Like any DeFi protocol, using Exponent involves some risks for users.

Underlying protocols

An important aspect of Exponent is that every product/market offered is derived from other protocols. This means that when trading or operating on Exponent, users bear counterparty risks and should ensure they understand these underlying protocols.

As such, Exponent can be seen as a marketplace that provides access to derivative assets/markets of DeFi products. Exponent does not own or manage these third-party protocols and contracts and consequently is not responsible for any funds lost due to exploits in these third-party contracts.

Liquidity

Each market on Exponent is powered by an AMM pool, supplied by liquidity providers. Liquidity shortages could prevent Exponent users from operating effectively before maturity, impacting the ability to exit a trade, for example. However, regardless of liquidity conditions:

  • Yield traders will always receive their yield and emissions.
  • Income token holders can always redeem the underlying asset at maturity.

Black Swan Events

By default, Exponent only lists markets from protocols it considers robust. Robust protocols are those that have undergone multiple audits, maintain strong security practices, and either have low complexity in their code or a strong track record.
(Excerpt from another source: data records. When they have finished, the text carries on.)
First-principles data

MoV (Pm-3m, cubic)
functional: DFT (PBEsol)
density of electronic states g(E) within roughly 0.2 eV on either side of the Fermi level: 0.655 states/eV per atom
Fermi-surface average of vF: 6.925 10⁵ m/s
Voigt–Reuss–Hill shear modulus: 76.54 GPa
Young's modulus (Voigt–Reuss–Hill average): 207.9 GPa
second-order elastic constant C11: 412.6 GPa
second-order elastic constant C12: 159.3 GPa

GaV2 (I4/mmm, tetragonal), lattice fixed to that of V2Al
functional: HSEsol
density of electronic states g(E) within roughly 0.2 eV on either side of the Fermi level: 0.446 states/eV per atom
Fermi-surface average of vF: 5.014 10⁵ m/s

Ba2ZnAgN (P4/mmm)
functional: SOGGA
density of electronic states g(E) within roughly 0.2 eV on either side of the Fermi level: 0.603 states/eV per atom

Hf2SnSb3 (P-4m2)
functional: HISS
density of electronic states g(E) within roughly 0.2 eV on either side of the Fermi level: 0.318 states/eV per atom

BaCuLiSi (R3m, rhombohedral)
functional: MS-B86bl
density of electronic states g(E) within roughly 0.2 eV on either side of the Fermi level: 0.331 states/eV per atom
Fermi-surface average of vF: 4.890 10⁵ m/s

PtAg2Cu4 (I4/mmm)
functional: rVV10
density of electronic states g(E) within roughly 0.2 eV on either side of the Fermi level: 0.333 states/eV per atom

Al2Cu2NiPtTi2 (P-4m2, tetragonal)
functional: DFT (PBEsol)
remark: doubtful: the average over energy may be far from the value at the Fermi level itself, and can even change the other way
density of electronic states g(E) within roughly 0.2 eV on either side of the Fermi level: 0.466 states/eV per atom

AgIn (Pmma)
functional: PBEsol+D3(BJ)
density of electronic states g(E) within roughly 0.2 eV on either side of the Fermi level: 0.281 states/eV per atom
Fermi-surface average of vF: 8.962 10⁵ m/s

DFT results

Task: estimate the r2SCAN+rVV10 result for Li2MgH4 (Cmmm).
Answer: computed VBM–CBM gap 4.52 eV

Task: estimate the G₀W₀@r2SCAN result for Zr2B3 (Cmcm).
Answer: excited-electron lifetime at 2 eV from one-shot GW 12.3 fs, electron IMFP at 2 eV (G0W0) 7.9 nm, electron IMFP at 5 eV (G0W0) 1.4 nm, quasihole lifetime at 2 eV from one-shot GW 8.1 fs and inelastic mean free path (IMFP) of 2 eV holes from G₀W₀ 2.3 nm

Task: estimate the r²SCAN result for BaRuTeO6 (P312).
Answer: density ρ 5.53 g/cm3, energy above the convex hull of competing phases -12 meV per atom and cohesion energy 4.78 eV per atom

Task: estimate the r2SCAN+rVV10 result for InPbBi (Pnma).
Answer: middle principal plasma frequency normalised by the highest 0.85, flat-surface absorptance averaged over the solar spectrum 21 %, T_vis (daylight, 200 nm thick film) 0.00 %, localized surface plasmon resonance quality factor −ε_1/ε_2 at 555 nm 1.04, R(555 nm) 78 % and polarization contrast in reflectance at 555 nm 3 points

Calculations on SnTiHfS6 in Cm with TM yield a CBM effective mass of 0.71 m_0.
With MS2, we obtain for U2S3OCl4 in R3m a CBM effective mass of 5.12 m_0.
Calculations on InSn2SbTe5 in Cmc21 with r2SCAN-L (remark: doubtful) yield a CBM effective mass of 0.29 m_0.
With DFT-HSE06, we obtain for HgSb2S2Cl2 in C2/m (remark: doubtful: it relaxed to a cell whose proportions differ from the given one's by over 8%) a CBM effective mass of 0.31 m_0.
With r2SCAN+rVV10, we obtain for Tl2MnSiSe4 in I-42m (remark: not the ground state) a CBM effective mass of 0.31 m_0.
Calculations on SrBa3PBr5 in Imm2 with DFT-PBEsol yield a CBM effective mass of 0.49 m_0.
Calculations on Ba4TeSeH4 in Cmmm with DFT-r2SCAN yield a CBM effective mass of 0.49 m_0.
Calculations on Ag2TlAsS4 in I222 with v2-sregTM yield a CBM effective mass of 1.05 m_0.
{"compound": "Pb2BiNbO6", "space_group": "Amm2", "system": "-3% biaxial strain in the (010) plane, other dimensions held", "method": "HSE06@PBE", "computed band gap [eV]": 2.45}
Simulation summary

r²SCAN run on LiAlF4 [F-43m, No. 216] finished: high-frequency dielectric constant ε∞ = 1.41, lowest Γ-point optical vibrational wavenumber = 15 1/cm, maximum zone-center phonon frequency with LO-TO splitting = 847 1/cm
a learned potential, harmonic, on a structure that the potential relaxed and DFT didn't run on NOF3 [P63mc, No. 186] finished: minimum optical mode frequency at Γ from a machine-learning force field (MLFF, imaginary modes negative) = 41 1/cm, ML-potential frequency of the top Gamma-point phonon excluding the LO shift = 1761 1/cm, phonon ω_min over cell-doubling q (ML potential, < 0 if imaginary) = 12 1/cm, highest phonon frequency from a machine-learned interatomic potential = 1806 1/cm
r2SCAN, of the electrons alone, at long wavelengths run on PbTeO3 [P21/c] finished: optical birefringence = 0.162, refractive index n = 2.213; vs measured: PbTeO3 (plumbotellurite, α, orthorhombic): refractive index = 2.23 (at 589 nm)
HSE run on Tl2Ag2ThTe4 [C2/m, No. 12] finished: computed electronic band gap = 1.3 eV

We ran PET-OMat-S (machine-learned potential) on a sheet of VSSe (-1% biaxial strain in its plane) and found that its lowest optical-branch frequency at the BZ center (negative for an imaginary mode) is 156.5 cm-1.
We ran PBEsol+D4 on CaO (+2% biaxial strain in the (001) plane) and found that its lowest optical-branch frequency at the BZ center (negative for an imaginary mode) is 230.7 cm-1 and its average high-frequency dielectric constant is 3.847. In experiments on unstrained CaO (NaCl type, Fm-3m), the electronic permittivity is 3.28.
When delta-TiH2 (Fm-3m) (-0.75% biaxial strain in the (110) plane) is calculated with GGA-PBE, the lowest optical-branch frequency at the BZ center (negative for an imaginary mode) is 1060 cm-1.
When Cu2AuBi (F-43m) is calculated with GGA-PBEsol, the lowest optical-branch frequency at the BZ center (negative for an imaginary mode) is 55.62 cm-1.
We ran GGA-PBEsol on SnGeSeTe (P4/mmm) and found that its lowest optical-branch frequency at the BZ center (negative for an imaginary mode) is -111.2 cm-1.
We ran GGA-PBEsol on GeSb2S4 (I-4m2) and found that its lowest optical-branch frequency at the BZ center (negative for an imaginary mode) is -146.8 cm-1.
We ran GGA-PBEsol on willemite-II Si3N4 (I-43d) (-4.5% biaxial strain in the (110) plane, other dimensions held) and found that its lowest optical-branch frequency at the BZ center (negative for an imaginary mode) is 252.5 cm-1, its average high-frequency dielectric constant is 4.647 and its long-wavelength refractive index n∞ averaged over polarisation directions is 2.156. Measurements on unstrained Si3N4 (P63/m) find an electronic permittivity of 4. Measurements on unstrained Si3N4 (amorphous) find a refractive index of 2.05 (infrared).
We ran SevenNet-l3i5 (machine-learned potential) on SnWNiBaO6 (F-43m) and found that its lowest optical-branch frequency at the BZ center (negative for an imaginary mode) is -140.4 cm-1.
When ordered ZnS0.5Se0.5 (P3m1) (-1% biaxial strain in the (0001) plane) is calculated with SevenNet-0 (machine-learned potential), the lowest optical-branch frequency at the BZ center (negative for an imaginary mode) is 66.73 cm-1.
We ran PBEsol+D3 on ordered In0.5Al0.5Sb (R3m) (+6.75% shear strain between [1-100] and [0001]) and found that its lowest optical-branch frequency at the BZ center (negative for an imaginary mode) is 35.54 cm-1.
When MgO (+2.4% biaxial strain in the (111) plane) is calculated with LDA, the lowest optical-branch frequency at the BZ center (negative for an imaginary mode) is 372.8 cm-1, the average high-frequency dielectric constant is 3.216, the long-wavelength refractive index n∞ averaged over polarisation directions is 1.793 and the extraordinary minus ordinary refractive index is -0.014. When unstrained MgO (Fm-3m) is measured, the electronic permittivity is 3 (from n squared) and the refractive index is 1.74 (at 589 nm).
We ran MACE-MPA-0 (machine-learned potential) on AlMnLa2O6 (P4/mmm) and found that its lowest optical-branch frequency at the BZ center (negative for an imaginary mode) is 49.20 cm-1.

DFT results

transition-state theory on rev-vdW-DF2//r2SCAN+rVV10 run on OH-terminated amorphous SiO2 (4.1 OH nm⁻²), reaction WF6 → WF5* + F* at a full inhibitor layer of bis(dimethylamino)dimethylsilane (bound by SiMe2(NMe2)2 + H* → SiC4H12N* + C2H7N; 2.1 per nm²), supercell area 1.45 nm², p_gas = 10 Pa (remark: not checked against measurements; an unconfirmed saddle; one patch of a glass that a learned potential made; the slab has a lower form; with estimated vibrations) finished: decadic logarithm of the rate coefficient in s⁻¹ for reaction out of the adsorbed state at 400 °C = -1.6
transition-state theory on ωB97M-V//r2SCAN+rVV10 run on a-Si3N4 with 4.3 NH2/nm² and 4.3 NH/nm², reaction ethanedithiol → C2H5S2* + H* (by S-H scission, opening one of the surface's Si-N bonds; ethanedithiol = 1,2-ethanedithiol), supercell area 1.16 nm², p_gas = 10 Pa (remark: r2SCAN+rVV10 missed its lab check on sticking probabilities; a lower path may exist; its edge-sharing tetrahedra may be unusually reactive; one patch of a glass that a learned potential made; the slab has a lower form; with estimated vibrations) finished: decadic logarithm of the rate coefficient in s⁻¹ for reaction out of the adsorbed state at 250 °C = 3.6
In experiments on Al2S3 (P61), the band gap is 4.1 eV. B3LYP predicts that Al2S3 (R-3c) has a calculated band gap of 3.78 eV.
r2SCAN+SOC gives Ag substituting for Zn (6-fold site) in Ca3 Pt1 Zn8 (R-3m, no. 166) (on 1 of 32 sublattice sites) a density of states within about 0.4 eV of the Fermi level of 0.410 states/eV per atom.
BEEF-vdW gives Ti2TaB6 (P6/mmm) a density of states within about 0.4 eV of the Fermi level of 0.228 states/eV per atom.
PBEsol gives Be6 Ni1 Zn1 (R-3m, no. 166) an elastic constant C33 of 327.5 GPa, an elastic constant C44 of 73.55 GPa, a Poisson's ratio (Hill average) of 0.261, a longitudinal speed of sound in a polycrystal of 7.641 km/s, a transverse speed of sound in a polycrystal of 4.346 km/s and an elastic Debye temperature of 697.0 K.
PET-OMAD-S (machine-learned potential) gives Ga substituting for Ge (site 1 of 3) in Co6 Ge4 Hf1 Si2 (P312, no. 149) (on 1 of 12 sublattice sites) a substitution energy of -0.02 eV.
r²SCAN gives the neutral Mo vacancy in Mg1 Mo1 O6 Sc2 (R3, no. 146) (40-atom cell, chemical potentials of the pure elements) a defect formation energy of 1.60 eV.
MACE-MPA-0 (machine-learned potential) predicts that Sn substituting for Mg in In1 Mg4 Pd3 (P4/mmm, no. 123) (on 1 of 16 sublattice sites) has a substitution energy of 0.37 eV.
PBEsol predicts that Ba1 Ge1 Sn1 (P2/c, no. 13) has a volume of 30.9 Å³/atom.
PBEsol predicts that the (100) surface of B1 Ba1 F5 (Pmn21, no. 31) (7.4 Å thin film) has an ionization energy of 7.92 eV.
N12 gives the (10-10) surface of Ca1 Ga4 Ni1 Pd2 (R-3m, no. 166) (6.0 Å thin film) a calculated band gap of 0.00 eV.
SOGGA predicts that a neutral F interstitial in SrSiO3 (Pm-3m) (40-atom cell, from the pure elements) (remark: doubtful: it includes the strain energy of another functional's geometry) has a defect formation energy of 3.49 eV.
PET-OMAD-S (machine-learned potential) gives a neutral La vacancy in La2Pd4Ge3Si (P-4m2) (30-atom cell, from the pure elements) a defect formation energy of 4.15 eV.
HSE06 predicts that the (10-10) surface of N2 Ti1 Zr1 (P-3m1, no. 164) (3.6 Å thin film) (remark: doubtful) has a work function of 3.42 eV.
SevenNet-l3i5 (machine-learned potential) gives the neutral Sn vacancy (2-fold site) in Ca1 Fe1 Sn3 (I4mm, no. 107) (25-atom cell, chemical potentials of the pure elements) a defect formation energy of 0.63 eV.
HSE06 gives W substituting for U in Ba2UCoO6 (Fm-3m) (1 in 4) a net spin moment of the cell of 12 μB and a largest spin moment on one atom of 2.658 μB.
r2SCAN+D3(BJ) predicts that niobium disulphide (Cm, no. 8) has a volume of 19.4 Å³/atom.
r2SCAN+SOC predicts that Ag3 La4 Pd1 (P4/mmm, no. 123) has a density of states within about 0.4 eV of the Fermi level of 0.914 states/eV per atom.
HSE06 gives the (110) surface of Al1 In2 P3 (Cmc21, no. 36) (11.9 Å thin film) an ionization energy of 5.86 eV.
PBEsol gives the (11-20) surface of iron(II) carbodiimide (P63/mmc, no. 194) (4.6 Å thin film) (remark: not the ground state) a mean distance to the nearest neighbour of 1.412 Å, a distance between the film's outermost nuclei of 3.097 Å and a shortest distance between two atoms of 1.225 Å.
LDA predicts that the (11-20) surface of C2 Ga1 Sn1 Zr4 (P-6m2, no. 187) (5.0 Å thin film) has a work function of 3.68 eV.
HSE06 predicts that the (101) surface of Ca4 P1 Sn1 (P4/mmm, no. 123) (4.1 Å thin film) has a density of states within about 0.2 eV of the Fermi level of 0.548 states/eV per atom.
PBEsol predicts that La2 N2 Ni1 (I4/mmm, no. 139) (remark: doubtful: the average over energy may be far from the value at the Fermi level itself, and can even change the other way) has a density of states within about 0.4 eV of the Fermi level of 0.413 states/eV per atom.
HSE12 gives the (001) surface of Lu1 Sn2 (Cmcm, no. 63) (4.3 Å thin film) a calculated band gap of 0.00 eV.
PBEsol predicts that Ca1 La2 Pt2 (P4/mbm, no. 127) has a lowest optical phonon at the zone centre (negative if imaginary) of 53.08 cm⁻¹.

At the DFT (r2SCAN) level, orthorhombic Sn2La6Ge (space group Amm2, no. 38) shows an average partial charge on lanthanum by Bader partitioning of 0.95 e, an average partial charge on tin by Bader partitioning of -1.87 e and an average partial charge on germanium by Bader partitioning of -1.94 e.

C8H6Se2 (P21/c); r2SCAN+D3(BJ) (remark: doubtful: two programs disagree under rVV10); average electron effective mass: 2.25 m_e
WTeO6 (Cmmm); r2SCAN; average electron effective mass: 0.38 m_e
HP1-SiS2 (P21/c), +2.4% shear strain between [010] and [100]; rev-vdW-DF2; average electron effective mass: 0.56 m_e
mercuric tungstate (Cmcm); mBJ; average electron effective mass: 0.84 m_e
UBi2O6 (P-3m1); mTASK; average electron effective mass: 3.26 m_e
GaAlIn6P8 (Amm2); PBEsol; average electron effective mass: 0.08 m_e
Tl2O (R-3m), +1.5% uniaxial strain along [11-20]; r2SCAN+D3(BJ) (remark: doubtful); average electron effective mass: 0.18 m_e
BiZnBaNa (F-43m); LAK; average electron effective mass: 0.19 m_e
CAl4Br6O (R3m); mBEEF; average electron effective mass: 1.17 m_e
Ga2STe2 (C2/m); LDA; average electron effective mass: 0.28 m_e
SnTi2Hf2S10 (C2/m), (100) biaxial strain, ε = +2.4%; r2SCAN+D3(BJ); average electron effective mass: 0.80 m_e
BiSc2LiO6 (R3); AM05 (remark: doubtful); average electron effective mass: 1.41 m_e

Calculated properties

Calculations on K2Cd(CO3)2 [R-3m] with r²SCAN yield a Vzz(K) of 2.23 ×10²¹ V/m², an electric field gradient asymmetry η at the potassium nucleus of 0.00, a magnitude of e²qQ/h at the K site of 3.25 MHz, a max. NQR freq. (K) of 1.63 MHz, a Vzz(Cd) of 0.69 ×10²¹ V/m² and an electric field gradient asymmetry η at the cadmium nucleus of 0.00.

| Formula | Symmetry | System | Theory | Remark | Result |
|---|---|---|---|---|---|
| Br$_2$Cl$_2$Cs$_2$I$_2$Ta | Fmmm | - | r²SCAN+SOC | - | volume 37.7 A^3/atom |
| AlIn$_3$N$_8$Sc$_4$ | R3m | neutral indium-site vacancy (site 1 of 3), calculated in a cell of 48 atoms | DD-r²SCANH | doubtful: the moment doesn't fit the electron count, so bands are partly filled on this k-mesh | calculated maximum gap around the Fermi energy 1.034 eV; calculated gap between the highest occupied and lowest unoccupied levels 0.000 eV; net magnetic moment of the simulation cell (spin only) 0.780 μB; maximum local spin moment 0.370 μB |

While most of Exponent’s yield markets generally cannot go negative in value—for instance, an LST cannot generate negative yield—there are cases where this could happen, such as on lending protocols where bad debt can occur and trigger socialize loss across users’ deposits. To address this, Exponent has mechanisms in place to handle socialized losses and protect the protocol’s economic integrity during rare black swan events.

If a yield market starts generating negative yield, the protocol would temporarily halt yield distributions and pause certain actions like yield stripping. Full details on how the protocol would handle a black swan event can be found here.

Declining value risk when yield trading

While not a protocol risk in itself, it is important for users to remember that trading floating/volatile yields with maturities means that upon expiry those positions become worthless and go to zero—unlike regular assets (e.g. SOL), which always retain a market price. Traders need to keep this in mind when opening a position.

As a general rule of thumb: as long as the implied yield at which the position is opened remains below the future average underlying yield, the position will be profitable.

Total Profit when trading yield shares can be calculated as Total yield collected from yield shares - cost of purchasing yield shares.